**WHAT THIS TASK INVOLVES**
The guide to making an online Will in Texas says that the cost estimates for a simple or basic Will vary depending on key factors. List all of these factors.

**DOCUMENT EXTRACT**
The process of creating Wills is largely similar from state to state, but there are some regulatory complexities and nuances to be aware of. Thanks to technology, the process is becoming easier and more accessible. If you plan to make an online Will in Texas, make sure to satisfy the specific requirements set forth by state law in order for your Will to be valid. By doing so, you’ll have peace of mind knowing that your loved ones are protected, and that important matters won’t be left up to chance. This guide provides an overview of what you need to know about making a Will online in the Lone Star State.
What You Need to Know About Making a Will Online in Texas
The process of creating a valid Will in Texas is determined by state statutes. The laws regarding the execution of a Will can be found in the Texas Estates Code.
An online Will can be valid in Texas so long as the above legal requirements are satisfied. Trust & Will breaks down these legal requirements over the next several sections by answering some frequently asked questions on the topic.
How Much Does a Will Cost in Texas?
A simple or basic Will in Texas can cost anywhere from $250 to over $2,500. These are estimates that vary depending on three key factors: the method of execution, complexity of the estate, and attorney fees (should you choose to work with one.)
For instance, an individual with a particularly robust or complex estate plan with many special provisions may hire one of the most experienced estate planning attorneys in the state. This person’s estate planning costs will likely be in the higher range. The cost may even rise to several thousand dollars if they plan to establish a Trust.
However, many people have a relatively simple estate with straightforward objectives. Trust & Will’s online estate planning platform provides an affordable alternative that won’t break your bank. You can create your state-specific online Will through our platform at a fraction of the cost.
Are Online Wills Valid in Texas?
Yes, online Wills are legal in Texas, so long as you satisfy the legal requirements of executing a valid Will:
You must be at least 18 years of age or lawfully married, a member of the U.S. armed forces, or are a Merchant Marine.
You must sign the Will in front of two competent witnesses (at least 14 years of age)
Your witnesses must sign the Will in your presence
The Will must be in writing
To create a legally valid Will in Texas, you can use a comprehensive estate planning platform such as Trust & Will, which will guide you through easy prompts and steps. After the Will is created online, it must be printed out. The Lone Star State does not recognize digital-only Wills at this time, although this could change in the future. We will discuss this more in a following section that goes over the requirements for online Wills in Texas.
Is It Legal to Write Your Own Will in Texas?

**INFORMATION PROVIDED**
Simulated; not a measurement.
{"formula": "ScAu", "space_group": "Pm-3m", "property": "relaxed structure and ground state", "method": {"name": "vdW-DF-cx", "program": "VASP 6.6.1", "in_general": "The crystal is relaxed with density functional theory in VASP, a plane-wave PAW code, using vdW-DF-cx, a nonlocal van der Waals functional, with spin. DFT starts from a learned potential's guess (PET-MAD or PET-OMat) where that lies near the starting structure, and from the starting structure too where the guess goes far. A few collinear magnetic orders are tried wherever a moment survives, and the relaxation keeps the starting symmetry unless such an order lowers it. All this is at 0 K, for perfectly ordered crystals, without zero-point energy, spin–orbit coupling or a Hubbard U. VASP gives the energies, forces and stresses, and our own optimiser moves the atoms and the cell, with the stress corrected for the finite cutoff."}, "structure": {"cell": {"a": 3.359}, "sites": [["Sc", "1a", 0, 0, 0], ["Au", "1b", 0.5, 0.5, 0.5]], "relaxed_in": "vdW-DF-cx", "starting_structure": "a measured one from the Crystallography Open Database", "before_relaxation": {"space_group": "Pm-3m", "cell": {"a": 3.37}, "sites": [["Sc", "1a", 0, 0, 0], ["Au", "1b", 0.5, 0.5, 0.5]]}}, "values": {"volume_Å3_per_atom": 18.95, "density_g_per_cm3": 10.6, "formation_energy_eV_per_atom": -0.841, "band_gap_eV": 0.0, "magnetic_order": "none"}, "measured": ["Measured at an unlisted temperature: a = 3.370 Å (Transactions of the Metallurgical Society of AIME 224, 1082, 1962; COD 1510291). The relaxed volume is 1.0% smaller."], "notes_on_the_results": {"notes": ["Relaxed ScAu: space group Pm-3m, 2 atoms in the primitive cell, 18.95 Å³ per atom, 10.60 g/cm³", "Neighbours: Sc has 8 Au at 2.91 Å and 6 Sc at 3.36 Å. Au has 8 Sc at 2.91 Å and 6 Au at 3.36 Å.", "Formation energy: −0.841 eV per atom, from hcp Sc (space group P6_3/mmc) and fcc Au (space group Fm-3m).", "Magnetism: no moments. No lower state came from starting with parallel or opposed spins.", "Band gap (vdW-DF-cx): none, so it is a metal. The density of states at the Fermi level, averaged over about 0.1 eV, is 0.73 per eV per atom."]}, "run_times": {"this_calculation": ["VASP, vdW-DF-cx single point, 7 runs (light settings): from 14 s (2 atoms, 1,024 k-points) to 50 s (4 atoms, 512 k-points, spin-polarised) on 16 vCPUs, summing to 3.3 min.", "The learned potential PET-OMat, finite-difference Hessian to precondition DFT's relaxation, 2 runs (2 atoms): 9 to 11 s each on 4 vCPUs (AMD EPYC).", "VASP, vdW-DF-cx relaxation, 2 runs (2 atoms, 3 steps): 31 s (1,372 k-points) and 51 s (2,916 k-points) on 16 vCPUs (AMD EPYC).", "VASP, vdW-DF-cx single point with band energies (2 atoms, 1,024 k-points, bands at 118 k-points): 21 s on 16 vCPUs (AMD EPYC).", "Together these used 81 vCPU-minutes."]}}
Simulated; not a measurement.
{"formula": "Mn2Se3S", "space_group": "Pm", "property": "magnetic ground state among collinear orders", "method": {"name": "r²SCAN+rVV10", "program": "dft", "known_error": "On metals of V to Ni other than oxides and halides in our tests, it told rightly whether a magnet has a net moment or is an antiferromagnet in 82 of 96, made strong magnets' net moments 14% too large on average, and gave moments to 13 of 22 that have no magnetic order. Its competing phases and elements may have used one too. Put on one zero, their energies agreed within 0.13 meV per atom in nine of ten, but about one magnetic run in fifty ended in another state."}, "notes": ["The moments are spins alone, and a site's is that within a sphere whose radius is about 0.4 of its atom's shortest bond.", "A label such as Mn1 counts that element's sites, in the structure's order.", "The polarisation is averaged over about 0.1 eV.", "Moments that are too large can reverse the polarisation's sign, as they do in iron.", "In our tests, without rVV10, r²SCAN made most magnetic metals' net moments too large, a few by over half. A weak moment can be several times too large, and even a large one may not be real.", "Without a U, r²SCAN+rVV10 can turn an insulating sulfide or selenide with moments into a metal, as r²SCAN did GaV₄S₈ in our tests, though most such metals had no gap in HSE06 either.", "r²SCAN's large moments on Mn made several metals' volumes over 5% too large in our tests."], "caution": "Some of these results are doubtful; see the notes after them.", "values": {"magnetic_order": "ferromagnetic", "kind_of_order_is_decided_in_this_method": true, "net_moment_μB_per_formula_unit": 6.02, "magnetisation_T": 0.58, "site_moments_μB": {"Mn1": 3.22, "Mn2": 3.17, "Se1": -0.16, "Se2": -0.16, "Se3": -0.19, "S": -0.1}, "spin_polarisation_at_fermi_level_percent": 82, "list_of_orders": [{"order": "parallel spins", "energy_meV_per_magnetic_atom": 0}, {"order": "spins opposed in none of the Mn1–Mn2 pairs at 3.45 Å, none at 3.59 Å and all of the Mn1–Mn1 pairs at 5.65 Å", "energy_meV_per_magnetic_atom": 14.7}, {"order": "spins opposed in all of the Mn1–Mn2 pairs at 3.45 Å, none at 3.59 Å and none of the Mn1–Mn1 pairs at 5.65 Å", "energy_meV_per_magnetic_atom": 17.4}]}, "structure": {"cell": {"a": 6.096, "b": 3.516, "c": 5.659, "beta": 89.89}, "sites": [["Mn", "1a", 0, 0, 0], ["Mn", "1b", 0.4875, 0.5, 0.0035], ["Se", "1a", 0.3278, 0, 0.2588], ["Se", "1a", 0.6595, 0, 0.7569], ["Se", "1b", 0.8257, 0.5, 0.2458], ["S", "1b", 0.1624, 0.5, 0.7825]], "relaxed_in": "r²SCAN+rVV10", "starting_structure": "a calculated one from the Open Quantum Materials Database"}, "ground_state": {"method": "r²SCAN+rVV10", "program": "dft", "energy_above_hull_meV_per_atom": 4}, "notes_on_the_results": {"notes": ["By their coarse meshes of k-points, the list's energies can be several meV off.", "This is the lowest state found from 17 collinear starts. The list's distances and energies, per Mn, are from rougher runs with fewer k-points, on the structure relaxed from parallel spins. With the two compared states relaxed and with the full k-points, the best other state of short period lies 9.7 meV per Mn higher. An order that turns over less often, as with two layers up and two down, or unevenly, as with one spin in four, lies closer to parallel spins, at +4.4 meV per Mn with the full k-points, but isn't counted as the best other state. The list leaves out further states, from +21 up.", "It isn't a half-metal: the minority spin has a gap of 0.37 eV, but the Fermi level lies 0.13 eV below it."]}}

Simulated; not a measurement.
{"formula": "ThCu2Ge2", "space_group": "I4/mmm", "property": "plasma frequency and Fermi velocity", "method": {"name": "r²SCAN", "program": "The DFT code and BoltzTraP2 26.3.1", "known_error": "In our tests on 28 metals, its plasma frequencies missed the measured ones by 13% in the median and were mostly too high, most of all in the magnets Fe and FeSn, at 1.7 and 2.6 times the measured."}, "notes": ["BoltzTraP2 interpolated the bands from 1391 irreducible k-points. The sums over the Fermi surface are at 300 K, without spin–orbit coupling. The plasma frequency is Drude's, unscreened. All electrons are taken to have one mean free path λ, which isn't calculated. Correlations that make electrons heavier are left out."], "caution": "The crystal's structure or ground state is in some doubt; see the notes after the results.", "values": {"plasma_frequency_eV": 3.62, "rms_fermi_velocity_1e5_m_per_s": 5.2, "resistivity_times_mean_free_path_1e-16_ohm_m2": 21.2, "lowest_plasma_frequency_eV": 3.22, "highest_plasma_frequency_eV": 3.81, "resistivity_times_mean_free_path_along_best_axis_1e-16_ohm_m2": 20.3, "resistivity_times_mean_free_path_along_worst_axis_1e-16_ohm_m2": 23.1}, "structure": {"cell": {"a": 4.183, "c": 10.024}, "sites": [["Th", "2a", 0, 0, 0], ["Cu", "4d", 0, 0.5, 0.25], ["Ge", "4e", 0, 0, 0.3755]], "relaxed_in": "r²SCAN", "starting_structure": "a calculated one from the Materials Project"}, "ground_state": {"method": "r²SCAN", "program": "dft", "energy_above_hull_meV_per_atom": 0, "magnetic_order": "none"}, "notes_on_the_results": {"notes": ["The plasma frequency is 3.81 eV in the ab plane and 3.22 along c, with a root mean square of 3.62. On their own k-mesh, these sums have 0.33 states per eV and atom at the Fermi level.", "The resistivity times λ is 20.3 × 10⁻¹⁶ Ω m² in the ab plane and 23.1 along c, with a harmonic mean of 21.2.", "The remaining notes are on the crystal's structure and ground state.", "Learned potentials relaxed some other structures of this formula and put them higher, and DFT didn't calculate them, so one may still be lower."]}, "run_times": {"this_property": ["r²SCAN single point with band energies, 5 runs (5 atoms, 512 k-points): from 11 s (bands at 89 k-points) to 21 s (bands at 320 k-points) on 4 vCPUs (AMD EPYC), summing to 79 s.", "r²SCAN single point with band energies, 2 runs (5 atoms, 512 k-points): 9 s (bands at 525 k-points) and 17 s (bands at 1,391 k-points) on 16 vCPUs (AMD EPYC).", "BoltzTraP2, band interpolation and Boltzmann transport, 4 runs (5 atoms, 3 bands): from 7 s (89 irreducible k-points) to 12 s (1,391 irreducible k-points) on 4 vCPUs (AMD EPYC), summing to 34 s.", "Together these used 14 vCPU-minutes."]}}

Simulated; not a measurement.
{"formula": "Al2O3", "space_group": "C2/c", "property": "band gap", "method": {"name": "HSE06, without phonons or spin–orbit coupling, but for the values that name the coupling", "program": "dft"}, "notes": ["Coordinates of k are in the reciprocal axes of the conventional cell."], "structure": {"cell": {"a": 8.741, "b": 5.706, "c": 5.091, "beta": 114.39}, "sites": [["Al", "8f", 0.1652, 0.0909, 0.0797], ["O", "4e", 0, 0.0413, 0.25], ["O", "8f", 0.2141, 0.3906, 0.1508]], "relaxed_in": "r²SCAN", "starting_structure": "a calculated one from the Materials Project"}, "values": {"band_gap_eV": 6.54, "gap_type": "direct", "valence_top_at": "Γ", "conduction_bottom_at": "Γ", "least_direct_gap_eV": 6.54, "band_gap_with_spin_orbit_eV": 6.54}, "measured": ["Measured on Al2O3 (α, R-3c): band gap 8.8 eV (300 K).", "Measured on Al2O3 (α (sapphire), R-3c): band gap 8.8 eV.", "Measured on Al2O3 (phase not stated): band gap 9.0 eV.", "Measured on Al2O3 (α, R-3c): band gap 8.7 eV (single crystal).", "Measured on Al2O3 (sapphire, R-3c): band gap 9.0 eV (300 K)."], "ground_state": {"method": "r²SCAN", "program": "dft", "energy_above_hull_meV_per_atom": 141, "band_gap_eV": 5.43, "magnetic_order": "none"}, "notes_on_the_results": {"notes": ["The valence bands are as high at a point near k = (0.16, 0, −0.05), to within 0.01 eV.", "Spin–orbit coupling doesn't change the gap in r²SCAN on this structure, and so is taken not to change HSE06's.", "The remaining notes are on the crystal's structure and ground state.", "The crystal lies 141 meV per atom above another structure of this formula, a measured one (COD 2300448) in space group R-3c."], "on_the_method": {"known_error": "In our tests on 19 crystals other than halides to which it gave over 6 eV, HSE06 missed the measured gap, mostly an edge of absorption, by 0.65 eV on average, and was usually too narrow."}}, "run_times": {"this_property": ["HSE06 single point with band energies (10 atoms, 48 k-points, bands at 3 k-points): 10 s on 16 vCPUs (Intel Xeon).", "r²SCAN+SOC single point with band energies (10 atoms, 80 k-points, with a search for the band edges over many further k-points): 8 s on 16 vCPUs (Intel Xeon).", "Together these used 4.8 vCPU-minutes.", "Of these, the runs added for a study of the band edges with spin–orbit coupling (methods run: r²SCAN+SOC) used 2.1 vCPU-minutes.", "A calculation may also rest on runs that weren't added for it."]}}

**PROBLEM SOLUTION**
- The method of execution
- The complexity of the estate
- Attorney fees (should you choose to work with an attorney)